#### Extracted text
----
Thanks to visit codestin.com
Credit goes to github.com

Skip to content

brk0v/trixter

Folders and files

NameName
Last commit message
Last commit date

Latest commit

 

History

8 Commits
 
 
 
 
 
 
 
 
 
 
 
 
 
 
 
 
 
 
 
 

Repository files navigation

Project Overview

  • trixter — a high‑performance, runtime‑tunable TCP chaos proxy — a minimal, blazing‑fast written in Rust with Tokio. It lets you inject latency, throttle bandwidth, slice writes (to simulate small MTUs/Nagle‑like behavior), corrupt bytes in flight by injecting random bytes, randomly terminate connections, and hard‑timeout sessions – all controllable per connection via a simple REST API.

  • tokio-netem — a collection of Tokio AsyncRead/AsyncWrite adapters (delay, throttle, slice, terminate, shutdown, corrupt data, inject data) that power the Trixter proxy and can be used independently in tests and harnesses. Crates.io

The remainder of this document dives into the proxy. For the adapter crate’s detailed guide, follow the tokio-netem link above.
----
#### Task instructions
According to the trixter repository page, in which programming language is the proxy written?

#### Provided records
----
hafnium titanium germanide (HfTiGe) (P4/nmm), neutral vacant Ge site, 24-atom cell
functional: r2SCAN
average outward displacement of the defect's nearest neighbors: -0.010 Å
largest displacement of a host atom: 0.106 Å

In7AlP6As2 (R3m)
functional: r2SCAN
cell length a: 4.173 Å
c-axis length: 81.88 Å

intermetallic Pt3AgCu8(0 0 1) surface (C2/m), 6.4 Å film
functional: HSE06
remark: doubtful: the cells may differ in a second way, such as a distortion that only some of them made, so their differences needn't come from the stated change
workfunction: 4.90 eV

Ca2FeRu3Si2P2 (C2)
functional: PBEsol
D(E) averaged from about 0.4 eV below to about 0.4 eV above EF: 0.529 states/eV per atom
E_mix (ref. CaFe2SiP and CaRu2SiP, both I4mm): 14.28 meV atom⁻¹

At the r2SCAN level, Ca3Ag3Au2 (P-62m) shows a reflectivity (450 nm) of 61 %, a reflectivity (550 nm) of 70 %, a reflectivity (633 nm) of 67 % and a reflectivity (650 nm) of 67 %.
----
#### Result of the exercise
Rust